Gold prices have been under severe pressure for weeks, as the prolonged conflict in the Middle East fuels inflation, the U.S. dollar strengthens, and markets await the Federal Reserve’s next policy meeting. The precious metal has lost more than $1,300 per ounce from its record highs, dipping below the psychological $4,300 barrier.
Current spot prices stand at $4,325.50 per ounce, down 1.01% on the day, after briefly falling below $4,300. Over the past week, gold has dropped 4%, over the month 8.5%, and over the quarter 16.15%, though it remains up 28.15% year-on-year. The decline is driven by renewed geopolitical turmoil, specifically the escalation of Israeli strikes on Lebanon and retaliatory long-range missile attacks by Iran and Houthi rebels on Israeli territory.
The escalation has dashed hopes for a ceasefire or peace deal that could unlock the Strait of Hormuz. As long as approximately 20 million barrels per day of crude from Gulf producers remain off the market, gold will continue to suffer compared to other raw materials, such as oil, which offer higher short-term returns.
Geopolitical turmoil weighs on gold
The ongoing three-month war involving the United States, Israel, and Iran has pushed investors toward oil futures rather than gold. The conflict has disrupted global supply chains and kept energy prices elevated, making dollar-denominated assets more attractive. The yellow metal, which does not generate interest or dividends, struggles to compete in a high-inflation, high-yield environment.

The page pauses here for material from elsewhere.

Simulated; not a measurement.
{"formula": "CrO3", "space_group": "Ama2", "property": "point defect", "of": {"defect": "Cl on O's site", "site": ["O", "4b", 0.25, 0.2778, 0.1313]}, "method": {"name": "DD-RSH-CAM supercell at one k-point, with the atoms held where r²SCAN+rVV10 left them after a search in PBEsol, and corrected for its size", "program": "VASP 6.6.1, with our DFT code for the band gap and the permittivities, and pydefect 0.10.1 for the correction", "known_error": "Seventeen donors' levels were 0.19 eV from measured ones on average, but the six deeper than 0.1 eV were 0.4 off and the worst 1.7."}, "notes": ["Charges from +1 to −1 were calculated, in a supercell of 64 atoms whose images lie 10.0 Å apart. There, at one mean-value k-point, away from Γ, VASP relaxed 13 defect structures with PBEsol, and then, with r²SCAN+rVV10, the best at each charge that the defect held. A relaxation stops, often at its first step in the second functional, once it is predicted to gain under 4 meV more in the first or 8 meV in the second, and that gain is counted. One that runs out of steps may have up to 50 meV left. The size correction (after Kumagai and Oba) uses a static permittivity of 3.9 to 11.0 by axis. Of three sites it is on the one that is lowest at a charge of +1, by 0.14 and 0.86 eV in PBEsol. Its other charges were started only there, and on another site its levels may differ.", "VASP then ran DD-RSH-CAM on three of the defect's structures and on the perfect cell, with the atoms held. Those are the states that were stable in r²SCAN or might become so, and the hybrid hasn't tested any other charge. The valence-band top is the perfect cell's highest level, moved by r²SCAN's step from its k-point to the true top, and the gap of 5.0 eV is DD-RSH-CAM's by our DFT code. DD-RSH-CAM's share of exact exchange falls from 100% at short range to 25% at long range, which is the inverse of the crystal's electronic permittivity, and is half way between at 0.4 Å. Where a band edge is made of d levels whose shell isn't full, DD-RSH-CAM's gap can be far too wide: by 1 to 3 eV in the monoxides from MnO to NiO (Liu et al., 2020, J. Phys.: Condens. Matter 32, 015502). In our tests it is 0.7 eV too wide in TiO₂, whose shell is empty, and in LiCoO₂, whose cobalt has no moment, it is 6.5 eV where HSE06 gives 4.2.", "The remaining notes are on the crystal's structure and ground state.", "The gap in r²SCAN+rVV10 is typically 20 to 30% too narrow, by our tests."], "caution": "Some of these results are doubtful; see the notes after them.", "structure": {"cell": {"a": 5.684, "b": 8.253, "c": 4.683}, "sites": [["Cr", "4b", 0.25, 0.1033, 0], ["O", "4a", 0, 0, 0.1158], ["O", "4b", 0.25, 0.1192, 0.6679], ["O", "4b", 0.25, 0.2778, 0.1313]], "relaxed_in": "r²SCAN+rVV10", "starting_structure": "a calculated one from the Materials Project"}, "values": {"stable_charges": null, "transition_levels": null}, "ground_state": {"method": "r²SCAN+rVV10", "program": "our DFT code", "energy_above_hull_meV_per_atom": 43, "magnetic_order": "none"}, "notes_on_the_results": {"notes": ["Its levels in DD-RSH-CAM aren't settled, since not every run finished soundly.", "Counting from the valence-band top, the study from r²SCAN+rVV10's energies, in HSE06's gap of 3.4 eV, has (+1/0) at 1.72 eV. That puts (+1/0) 1.69 eV below HSE06's conduction-band bottom.", "These further numbers aren't settled. By DD-RSH-CAM's own states, at +1 and −1, (+1/−1) lies 1.90 eV below the conduction-band bottom."]}, "run_times": {"this_property": ["Our DFT code, r²SCAN DFPT permittivity and Born charges with their ground state (8 atoms, 144 k-points, further k-points of its own for the field's response): 9 s on 16 vCPUs (AMD EPYC).", "Our DFT code, RPA@r²SCAN dielectric matrix at one q-point with its ground state (8 atoms, 6 k-points, 986 empty bands, 150 eV screening cutoff): 20 s on 16 vCPUs (Intel Xeon).", "Our DFT code, DD-RSH-CAM single point (8 atoms, 90 k-points): 41 s on 16 vCPUs (AMD EPYC).", "Our DFT code, DD-RSH-CAM's screened stand-in single point with band energies (8 atoms, 90 k-points, bands at 2 k-points): 52 s on 16 vCPUs (AMD EPYC).", "Our DFT code, r²SCAN single point, 2 runs (8 atoms): 6 s (90 k-points) and 12 s (384 k-points) on 4 vCPUs (AMD EPYC).", "Our DFT code, r²SCAN single point with band energies, 3 runs (8 atoms, 90 k-points): from 8 s (bands at 34 k-points) to 14 s (bands at 103 k-points) on 4 vCPUs (AMD EPYC), summing to 33 s.", "Our DFT code, HSE06 single point with band energies (8 atoms, 90 k-points, bands at 2 k-points): 33 s on 16 vCPUs (AMD EPYC).", "Our DFT code, r²SCAN single point with band energies (8 atoms, 180 k-points, bands at 4 k-points): 7 s on 4 vCPUs (AMD EPYC).", "Our DFT code, r²SCAN DFPT Γ-point phonons, permittivity and Born charges with their ground state (8 atoms, 144 k-points, further k-points of its own for the field's response): 13 s on 16 vCPUs (AMD EPYC).", "pydefect, finite-size charge corrections, 14 runs: 2 to 3 s each on 4 vCPUs, summing to 37 s.", "Its runs, timed or not, include those on the perfect crystal, and the semilocal search for the defect's structures."]}}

Analysts note that gold’s safe-haven appeal has been overshadowed by the immediate profits available in energy commodities. The market is now pricing in extended supply disruptions, which further depresses gold’s relative performance.
Fed meeting in focus
All eyes are on the Federal Reserve’s June 16-17 meeting, the first under new Chairman Kevin Warsh, appointed by President Donald Trump with a mandate to gradually lower interest rates. The Fed will release updated Summary of Economic Projections, and any signal of continued restrictive policy could reduce the appeal of non-yielding assets like gold.
U.S. inflation remains stuck at 3.8% year-on-year for April, the highest in three years, with the May reading due next week. Gasoline prices stand at $4.16 per gallon, pushing up living costs, while unemployment holds at 4.3%. A hawkish stance from the Fed would likely keep gold under pressure, as higher real yields encourage investors to favor bonds over bullion.
Long-term outlook remains intact
Despite the current slump, some analysts believe gold’s fundamentals are unchanged. – Although gold is lagging behind other commodities, its long-term fundamentals remain intact. The current weakness is linked to macroeconomic factors – said Jefferies analyst Fahad Tariq. He added that once inflation moderates and geopolitical tensions ease, gold could regain its safe-haven status.
For now, the market remains cautious. The combination of a strong dollar, elevated oil prices, and an uncertain Fed path suggests that gold’s rebound may be delayed until clearer signals emerge from Washington and the Middle East.